I’m trying to benchmark a particular implementation, but to compare the results with the existing ones, i need to do it in NVIDIA 8800 GTX. But I’ve a Tesla D870. It would be great if someone could throw some light on the factor of improvement.
These are the two processors which I would like to compare and get the factor of improvement in Tesla.

  1. Processor -1 : Nvida 8800 GTX
    Specifications

Frequency of processor cores 0.575 GHz
Shader clock 1.35 Ghz
Total Dedicated Memory 768MB GDDR3
Memory Speed 900MHz
Memory Interface 384-bit
Memory Bandwidth 86.4GB/sec

  1. Processor - 2 : Nvidia Tesla
    Specifications:

Frequency of processor cores 1.3GHz
Total Dedicated Memory 4GB GDDR3
Memory Speed 800MHz
Memory Interface 512-bit
Memory Bandwidth 102GB/sec

How much do you expect the speed improvement would be? Given that Tesla has higher clock rate but slower memory speed than 8800GTX, to compare the results I need some factor which has to be multiplied.

You are writing the specs of the Tesla C1060. The Tesla D870 is 2x C870, which is pretty much 100% the same as a 8800GTX as far as I remember.

The C1060 is quite a lot faster than 8800GTX, it depends a bit, but the higher memory bandwidth and the doubled amount of registers helps me a lot.

It looks like you’ve confused some of the specifications of the D870 with the newer GT200-based Tesla C1060. The older D870 was two Tesla C870 boards in an external enclosure.

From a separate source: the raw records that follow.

DFT results

Crystal; Symmetry; System; Functional; Heat of formation [eV atom⁻¹]; measured
LuB2C4; Pm; -; r²SCAN; -0.25; -
EuPtSi; P-6m2; -; GGA-PBE; -0.98; -
BiYO₂I₂; No. 99; -; r2SCAN+rVV10; -2.07; -
Sn₆Mn₆Zr; No. 191; -; r²SCAN; -0.14; -
Sr2OsO6; Fm-3m; -; GGA-PBE; -1.84; -
LaNa₂IO₆; No. 148; -; r2SCAN+rVV10; -1.84; -
PbFCl-type SrBrF; -; -; PBE0; -3.26; -
Li3Bi; P63/m; -; r²SCAN; -0.53; Li3Bi (Fm-3m): formation enthalpy = -55.5 kcal/mol (298 K)
CsFeF4; P4/mmm; -; r2SCANh; -2.94; -
Ra2AcBiO6; Fm-3m; -; r²SCAN; -2.49; -
LiTa2WAu2; C2/m; -; r²SCAN; -0.16; -
NiBr2; R-3m; -; r2SCAN+rVV10; -0.69; formation enthalpy = -50.7 kcal/mol (298 K)
InCuRb₂Br₆; No. 4; -; HSEsol; -1.26; -
LiClO3; P1; -; r²SCAN; -0.70; LiClO3 (phase not stated): formation enthalpy = -88.2 kcal/mol (298 K)
Mn₂BF₇; No. 5; -; r2SCAN+U; -2.98; -
La2Co14Zn3; R3m; -; r²SCAN; -0.03; -
ZrSr₂SiO₆; No. 225; -; r²SCAN; -3.36; -
Ir₂ErSi₂; No. 129; -; GGA-PBE; -1.04; -
Ni3Ge; Fm-3m; -; r²SCAN; -0.17; Ni3Ge (Pm-3m): formation enthalpy = -117 kJ/mol
NiB2O4; C2/c; -; r²SCAN; -2.17; -
Be₁₁C₄N₂; No. 166; -; r²SCAN; -0.51; -
FeTi₄B₇; No. 25; -; r²SCAN; -0.86; -
MnLiPO₅; No. 5; -; r2SCAN+U; -2.23; -
CoK₃O₄; No. 62; -; r2SCAN+U; -1.35; -
Y₅Na₂Rb₃O₁₀; No. 12; -; r²SCAN; -2.94; -
KTaF6; R-3m; -; r2SCAN0; -3.58; -
Ag₃RbSe₂; No. 12; -; r2SCAN+rVV10; -0.51; -
BePt₂Ti₂Si; No. 99; spin polarisation off; r2SCAN+rVV10; -0.67; -
Nb₄Cr₂O₁₃; No. 8; -; r2SCAN+U; -2.75; -
CoNiKS₂; No. 119; -; r²SCAN; -0.75; -
Ga₂IrMg; No. 225; -; GGA-PBE; -0.27; -
Fe₉Si₃O₁₆; No. 160; -; r2SCAN+U; -2.04; -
Computed values

| Crystal | Symmetry | System | Functional | Remark | Energy relative to the R3m ordering with 29% unlike pairs [meV per atom] |
|---|---|---|---|---|---|
| Sn3Si4Ge7 | R3m | R3m order with 14% unlike pairs | r2SCAN meta-GGA | - | -0.676 |
| rhombohedral Al5P2AsSb2 | R3m | R3m-ordered, unlike-pair fraction 14% | N12 | doubtful: it includes the strain energy of another functional's geometry | -0.568 |
| rhombohedral Hg4Zn3Te7 | R3m | R3m-ordered, unlike-pair fraction 14% | GGA-PBEsol | - | 0.058 |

Computed values

We ran PBEsol on Na2La2Si3O10 (I4/mmm) and found that its electron effective mass m* is 0.43 m_0.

Simulation summary

formula & symmetry & case & theory & remark & result & experiment \\
\hline
LiFeVO4 & P4322 & - & r2SCAN+U & - & shear modulus μ 61 GPa; E-modulus 162 GPa & - \\
SrThO3 & R3c & - & r2SCAN & - & bulk modulus K 111 GPa & - \\
Rh$_5$Pd$_2$ & R-3m, No. 166 & - & PBEsol & - & ρ$_{calc}$ 12.51 g/cm3; signed distance to the hull of all other phases (positive above) 19 meV per atom; DOS at the Fermi level 1.55 per eV per atom & - \\
ZnBeSi2N4 & I-4 & - & HSE06 & - & calculated energy band gap 4.79 eV & - \\
ordered Mg$_{0.6}$Zn$_{0.4}$O & C2/m, No. 12 & - & r2SCAN & - & volume 9.5 Å³/atom & - \\
Li$_2$VO$_3$(OH) & P2$_1$, No. 4 & - & r2SCAN+rVV10 & - & magnetic moment per atom 0.00 Bohr magnetons per atom & - \\
Hg$_3$Cd$_8$TcTe$_8$Se$_4$ & Cm, No. 8 & - & r2SCAN+rVV10 & the magnetic order is undecided & magnetic moment per atom 0.00 Bohr magnetons per atom & - \\
Ti$_5$N$_4$ & P-1, No. 2 & - & r2SCAN & - & ΔH$_f$ -1.82 eV atom⁻¹ & - \\
In$_2$Bi (11-20) & P6$_3$/mmc, No. 194 & - & r2SCAN+rVV10 & - & γ$_{surf}$ 0.44 J/m² & - \\
garnet-type Ca$_3$Zn$_3$Te$_2$O$_{12}$ & - & - & HSE06 & - & volume 12.5 Å³/atom & volume = 12.60 Å³/atom (diffraction) \\
RhIrO$_4$ & Cmmm, No. 65 & - & r2SCAN & - & magnetic moment per atom 0.00 Bohr magnetons per atom & - \\
Pm2Zr2O7 & Fd-3m & (111) surface & r2SCAN & - & γ$_{surf}$ 1.10 J/m² & - \\
arsenic(III) telluride (As$_2$Te$_3$) & P2$_1$/c, No. 14 & - & r2SCAN+rVV10 & - & bulk modulus K 20 GPa & As2Te3 (C2/m): bulk modulus = 24 GPa (powder, high-pressure X-ray diffraction) \\
Ti5Ge3 & P63/mcm & - & r2SCAN & - & ΔH$_f$ -0.75 eV atom⁻¹ & formation enthalpy = -558 kJ/mol, or -0.723 eV per atom (give or take 0.052, by the third law with an estimated entropy, at 298 K, by Knudsen effusion mass spectrometry) \\
Sr2SnO4 & Cmce & - & r2SCANh & - & magnetic moment per atom 0.00 Bohr magnetons per atom & - \\
V$_2$GeSiAs$_2$ & P-4m2, No. 115 & - & revTPSS & - & ΔH$_f$ -0.46 eV atom⁻¹ & - \\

DFT results

GGA-PBEsol run on Rh8ZrSb2 [Immm, No. 71] finished: density of states within about 0.4 eV of the Fermi energy = 0.801 states/eV per atom, Voigt–Reuss–Hill shear modulus = 79.47 GPa, VRH Young's modulus = 210.9 GPa, VRH Poisson's ratio = 0.327, speed of sound (longitudinal, polycrystalline) = 5.282 km/s, S-wave velocity of the polycrystalline material = 2.678 km/s
r²SCAN run on β-MoB2 [R-3m], Co substituting for Mo, 1 in 8 finished: density of states within about 0.4 eV of the Fermi energy = 0.304 states/eV per atom, DOS spin polarization near EF = -3.65 %, total spin magnetic moment of the cell = 2.509 Bohr magnetons, maximum spin magnetic moment on a single atom = 1.709 Bohr magnetons
DFT-LDA run on CdO, (110) surface slab, ≈11 Å thick, Cd → Zn substitution at the outermost Cd sites finished: theoretical E_gap = 0.37 eV
optB88-vdW run on Pd3S4 [Fd-3m, No. 227], Se on the S site, 1-in-32 replacement finished: density of states within about 0.4 eV of the Fermi energy = 0.461 states/eV per atom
DFT results

HSE06 on r2SCAN geometries predicts that an In atom (bonded to 6 O; 2.99 Å from the defect) at interstitial H (charge -1; as a hydroxyl; nearest metals Ga at 2.2 Å, Zn at 2.3 Å, Ga at 2.7 Å, Ga at 2.7 Å and In at 3.0 Å) in a-InGaZnO<sub>4</sub> (remark: such values missed their lab check, which had only other elements; a learned potential made the glass; metals trap two of the electrons, and in HSE06 such forms are almost never as stable as charge +1) has a ¹¹⁵In quadrupole coupling C_Q (eQV_zz/h) of 346 MHz.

Each C870 was nearly identical to the 8800 GTX, but with 1.5 GB of memory and slightly slower clocked 384-bit memory bus. As far as I know, there never was a D870 with 4 GB of memory and 512-bit memory bus.

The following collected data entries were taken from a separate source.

Computed values

r2SCAN+rVV10 predicts that La2MnAl8 in P4/mmm has a N(E) within ~0.4 eV of E_F of 0.455 states/eV per atom, a spin polarisation of the electronic states near the Fermi level of -26.61 % and a largest atomic spin magnetic moment of 2.858 Bohr magnetons.

r²SCAN gives ordered Ge0.5Si2.5N4 in Pm, #6 a V/N of 10.7 Å^3/atom.

GGA-PBEsol gives a nanosheet of AgBiCl4 an electron affinity of 4.60 eV.

GGA-PBE predicts that Au2CuGe3 in P-3m1, #164 has a unit-cell parameter a of 4.003 Å, a cell length c of 16.20 Å, a crystal density of 9.977 g cm⁻³, an average nearest-neighbour interatomic distance of 2.621 Å, a shortest Ge–neighbor distance in the first coordination shell of 2.575 Å and a longest Ge bond length in the first coordination shell of 2.741 Å.

HSE gives In2Ga3Al3N8 in Pm, #6 a calculated electronic band gap of 2.30 eV.

GGA-PBEsol gives SnBi in R-3m, #166 (remark: doubtful: it includes the strain energy of another functional's geometry) a ΔH_f of 0.10 eV atom⁻¹.

GGA-PBE predicts that BTaSi2 in R3m, #160 (at 8 GPa) has a unit-cell parameter a of 3.085 Å, a cell length c of 19.31 Å, a crystal density of 7.758 g cm⁻³, an average nearest-neighbour interatomic distance of 2.266 Å and an average nearest-neighbor distance at the 3-coordinate Ta site of 2.289 Å.

GGA-PBEsol gives a nanosheet of TiSSe (on the lattice of SnSSe) (remark: doubtful) an ionization potential of 5.89 eV.

In the lab, WC (hexagonal, P-6m2) shows a formation enthalpy of -38.1 kJ/mol (298 K, error above 10%). GGA-PBE gives WC in P6_3mc, #186 a ΔH_f of 0.43 eV atom⁻¹.

GGA-PBE gives MgPbSn2O6 in R3 a V/N of 13.3 Å^3/atom.

In the lab, unstrained CsHSO4 (P21/c) shows a volume of 16.31 Å³/atom (diffraction). PBE+D3(BJ) predicts that monoclinic CsHSO4 (-0.5% biaxial strain in the (100) plane) has a V/N of 15.8 Å^3/atom.

GGA-PBEsol gives AgCuPdSn in F-43m, #216 a calculated electronic band gap of 0.00 eV.

GGA-PBEsol predicts that LiBiPb2O6 in R3, #146 (-0.5% biaxial strain in the (0001) plane) has a hole effective mass m_h* harmonically averaged over directions of 1.927 mₑ, a strain energy of 0.500 meV per atom and a mean biaxial stress (tension positive) of -0.863 GPa.

GGA-PBEsol predicts that alpha-Ta2C in P-3m1 (+2.4% biaxial strain in the (0001) plane, other dimensions held) has a DOS(E_F) of 0.247 states/eV per atom, a mean Fermi velocity ⟨v_F⟩ of 4.015 10⁵ m/s, a strain energy of 30.56 meV per atom and a mean biaxial stress (tension positive) of 14.23 GPa.

PBE+D3 gives CuAu-I-type GaAs0.5Sb0.5 a ΔH_f of -0.24 eV atom⁻¹.

HSE gives Cd2Zn2S3Se in Pm, #6 a calculated direct band gap of 1.950 eV.

GGA-PBE predicts that MoCuCo2 in P4/mmm, #123 (remark: without LO-TO splitting) has a highest phonon wavenumber at q = 0 (without LO–TO splitting) of 263 1/cm.

HSEsol gives a nanosheet of TiS3 a calculated direct band gap of 1.075 eV.

GGA-PBEsol gives CoPt4Pd3Si8 in Pm, #6 a ΔH_f of -0.68 eV atom⁻¹.

GFN1-xTB (tight binding) predicts that Si3C2Ge in Cm (at 6 GPa) has a V/N of 13.6 Å^3/atom.

GGA-PBE gives Pb2ScTaS6 in C2/m, #12 (+1% uniaxial strain along [100], other dimensions held) a hole effective mass m_h* harmonically averaged over directions of 0.492 mₑ, a strain energy of 0.771 meV per atom and a uniaxial tensile stress (negative in compression) of 1.167 GPa.

SevenNet-l3i5 (machine-learned potential) gives Zr2TaNb2N5 in Imm2, #44 (+2% uniaxial strain along [100]) a strain energy of 2.834 meV per atom and a uniaxial tensile stress (negative in compression) of 3.977 GPa.

revTPSS gives TiN (+1.5% biaxial strain in the (001) plane) a N(E) within ~0.2 eV of E_F of 0.427 states/eV per atom, a mean Fermi velocity ⟨v_F⟩ of 7.007 10⁵ m/s, a strain energy of 7.389 meV per atom and a mean biaxial stress (tension positive) of 9.557 GPa.

GGA-PBEsol gives CaBe2Ge2-type LaIr2Si2 (+1% uniaxial strain along [001]) (remark: doubtful) a N(E) within ~0.2 eV of E_F of 0.608 states/eV per atom.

Assuming you do have the older Tesla card, the scaling from Tesla C870 performance to 8800 GTX will be somewhere between 1.0 (i.e. no change) and 1.125. The reason for that range is that floating point performance is identical between the C870 and the 8800 GTX, but the memory bandwidth is different. If your kernel is mostly memory-bound, then the scaling will be closer to 1.125. If it is mostly compute bound, it will be closer to 1.0.

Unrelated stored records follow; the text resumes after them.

{"formula": "bcc Sn", "sg": "Im-3m", "xc": "CHGNet 0.3.0 (machine-learned potential)", "energy relative to the diamond cubic phase [meV atom⁻¹]": -91.91}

Computed values

compound	symmetry	system	theory	remark	result
Cs2F6NaZn	Fm-3m	-	PET-MAD-S 1.6 (machine-learned potential)	-	ΔE_f -2.66 eV atom⁻¹
S8SnW2	P-3m1	-	r2SCAN+D3(BJ)	-	density of electronic states g(E) within roughly 0.4 eV on either side of the Fermi level 0.401 states/eV per atom
ZrNi3Ge2Si2	Pm	-	DFT (r2SCAN)	doubtful	longest Ni–X distance (X = first-shell neighbor) 2.949 angstrom
FeZn2InN	P4/mmm	-	PET-OMat-S (machine-learned potential)	not the ground state	frequency of the lowest Γ-point optical mode (negative values denote imaginary frequencies) -89.15 cm⁻¹
HgMg3S2Te2	R3m	-	MACE-MPA-0 (machine-learned potential)	-	volume 29.4 Å3/atom
Mg3Se2Te2Zn	Pmm2	-	PET-OMAD-S (machine-learned potential)	-	frequency of the lowest Γ-point optical mode (negative values denote imaginary frequencies) 44.74 cm⁻¹
C28H20N2O4	C2/c	1.5 GPa	PET-OMat-S+D3(BJ) (machine-learned potential)	-	frequency of the lowest Γ-point optical mode (negative values denote imaginary frequencies) 34.08 cm⁻¹
MgTe	I4/m	-	SevenNet-l3i5 (machine-learned potential)	-	G_H 9.37 GPa; E_Hill 25.58 GPa; elastic tensor component C11 47.65 GPa; elastic tensor component C12 22.87 GPa; elastic tensor component C13 18.52 GPa; elastic tensor component C33 71.26 GPa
DFT results

crystal & space group & case & theory & bulk modulus K [GPa] \\
\hline
1T-platinum disulfide & - & on the lattice of PtSe2 & optB88-vdW & 20 \\
tetragonal GaAlP$_2$ & P$\bar{4}$m2 & on the lattice of GaAlAs2 & DFT (PBEsol) & 49 \\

(If you have a new Tesla C1060, then it will be very hard to estimate 8800 GTX speeds because a large number of things have changed, making the speed relation between the two boards depend very strongly on the details of your code.)

Thanks Riedijk

Mine is Tesla D870 - 2C870. So is it that if I achieve a remarkable increase in improvement as compared to 8800 GTX - then actually i’ve increased the efficiency?

Thanks seibert.

Mine is Tesla D870 - 2xC870. My code is compute + Memory based and the improvement factor is somewhere around 1.2. So it it common?

I think that can indeed be explained by difference in memory bandwidth.